EXERCISE DESCRIPTION -
Your answer is one number, how many lines in the entries include "within".

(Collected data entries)
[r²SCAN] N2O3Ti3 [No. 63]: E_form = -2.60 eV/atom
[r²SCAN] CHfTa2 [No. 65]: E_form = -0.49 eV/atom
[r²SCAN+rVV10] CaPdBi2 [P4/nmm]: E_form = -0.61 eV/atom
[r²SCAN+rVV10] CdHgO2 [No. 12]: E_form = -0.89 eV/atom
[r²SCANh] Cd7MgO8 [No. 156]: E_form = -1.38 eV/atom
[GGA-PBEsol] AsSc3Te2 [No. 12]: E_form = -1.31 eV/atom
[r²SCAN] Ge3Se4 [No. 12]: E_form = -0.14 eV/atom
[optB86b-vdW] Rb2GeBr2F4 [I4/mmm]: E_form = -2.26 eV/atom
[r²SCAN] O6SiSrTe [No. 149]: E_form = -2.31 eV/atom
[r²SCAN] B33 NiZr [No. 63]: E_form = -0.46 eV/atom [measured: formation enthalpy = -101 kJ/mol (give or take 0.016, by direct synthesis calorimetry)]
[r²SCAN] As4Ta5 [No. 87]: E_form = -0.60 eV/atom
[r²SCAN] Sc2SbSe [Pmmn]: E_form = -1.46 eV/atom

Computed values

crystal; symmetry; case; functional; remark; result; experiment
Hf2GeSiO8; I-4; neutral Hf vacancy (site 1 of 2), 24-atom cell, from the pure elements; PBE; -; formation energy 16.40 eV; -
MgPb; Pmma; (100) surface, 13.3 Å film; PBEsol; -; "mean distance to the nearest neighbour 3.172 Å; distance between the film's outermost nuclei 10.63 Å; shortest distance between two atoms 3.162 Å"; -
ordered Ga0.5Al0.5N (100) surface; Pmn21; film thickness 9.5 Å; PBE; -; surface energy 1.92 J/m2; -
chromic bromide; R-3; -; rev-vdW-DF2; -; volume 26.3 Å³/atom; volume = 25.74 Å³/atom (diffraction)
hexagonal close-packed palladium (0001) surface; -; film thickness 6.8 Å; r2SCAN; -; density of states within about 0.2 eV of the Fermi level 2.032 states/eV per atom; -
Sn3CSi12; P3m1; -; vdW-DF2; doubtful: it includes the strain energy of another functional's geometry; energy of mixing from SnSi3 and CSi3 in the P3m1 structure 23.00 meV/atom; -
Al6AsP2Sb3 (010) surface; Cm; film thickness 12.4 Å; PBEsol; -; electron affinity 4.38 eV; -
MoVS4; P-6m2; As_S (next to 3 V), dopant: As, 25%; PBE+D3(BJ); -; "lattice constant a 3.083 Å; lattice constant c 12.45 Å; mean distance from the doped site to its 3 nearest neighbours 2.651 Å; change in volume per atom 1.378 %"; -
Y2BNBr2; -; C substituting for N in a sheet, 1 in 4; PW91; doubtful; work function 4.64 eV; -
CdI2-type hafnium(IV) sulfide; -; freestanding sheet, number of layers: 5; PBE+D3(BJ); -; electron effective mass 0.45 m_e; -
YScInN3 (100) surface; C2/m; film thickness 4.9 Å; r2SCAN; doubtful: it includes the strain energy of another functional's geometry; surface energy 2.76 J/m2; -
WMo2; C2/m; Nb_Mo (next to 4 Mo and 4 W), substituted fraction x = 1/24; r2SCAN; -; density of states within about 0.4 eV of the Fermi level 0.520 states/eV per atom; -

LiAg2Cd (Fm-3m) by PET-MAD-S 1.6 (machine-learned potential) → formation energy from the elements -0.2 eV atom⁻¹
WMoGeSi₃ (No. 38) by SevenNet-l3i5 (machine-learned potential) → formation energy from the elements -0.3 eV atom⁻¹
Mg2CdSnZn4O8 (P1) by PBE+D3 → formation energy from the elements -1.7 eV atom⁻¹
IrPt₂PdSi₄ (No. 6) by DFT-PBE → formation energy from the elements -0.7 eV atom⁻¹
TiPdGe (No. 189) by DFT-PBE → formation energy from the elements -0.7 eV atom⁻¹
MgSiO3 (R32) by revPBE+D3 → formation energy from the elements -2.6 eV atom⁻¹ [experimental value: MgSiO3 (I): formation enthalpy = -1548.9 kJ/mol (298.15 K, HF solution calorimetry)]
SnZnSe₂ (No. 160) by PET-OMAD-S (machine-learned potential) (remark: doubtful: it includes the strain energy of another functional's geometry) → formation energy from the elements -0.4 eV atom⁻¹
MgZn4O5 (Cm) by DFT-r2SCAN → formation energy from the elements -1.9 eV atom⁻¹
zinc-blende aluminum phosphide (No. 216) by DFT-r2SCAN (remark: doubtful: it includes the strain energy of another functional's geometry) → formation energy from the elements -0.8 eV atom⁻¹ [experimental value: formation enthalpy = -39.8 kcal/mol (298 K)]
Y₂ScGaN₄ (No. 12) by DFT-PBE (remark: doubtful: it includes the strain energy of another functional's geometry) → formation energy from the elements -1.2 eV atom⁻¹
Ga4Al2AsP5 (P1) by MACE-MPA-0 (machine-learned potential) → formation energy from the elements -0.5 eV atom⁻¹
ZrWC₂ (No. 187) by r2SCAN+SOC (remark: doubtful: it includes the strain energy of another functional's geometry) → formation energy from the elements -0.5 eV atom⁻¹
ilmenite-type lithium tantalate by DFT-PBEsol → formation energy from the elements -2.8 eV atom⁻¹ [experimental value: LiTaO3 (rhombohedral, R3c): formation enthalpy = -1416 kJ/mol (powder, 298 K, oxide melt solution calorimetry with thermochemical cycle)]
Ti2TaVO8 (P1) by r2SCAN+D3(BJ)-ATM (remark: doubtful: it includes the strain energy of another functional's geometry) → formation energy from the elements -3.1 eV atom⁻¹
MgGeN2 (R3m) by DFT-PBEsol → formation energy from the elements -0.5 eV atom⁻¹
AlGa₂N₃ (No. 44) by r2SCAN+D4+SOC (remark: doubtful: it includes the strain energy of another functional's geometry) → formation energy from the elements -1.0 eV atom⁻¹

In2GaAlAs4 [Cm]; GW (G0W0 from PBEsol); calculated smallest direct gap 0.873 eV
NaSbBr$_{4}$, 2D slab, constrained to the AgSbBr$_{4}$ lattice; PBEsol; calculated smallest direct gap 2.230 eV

YOUR RESPONSE -
2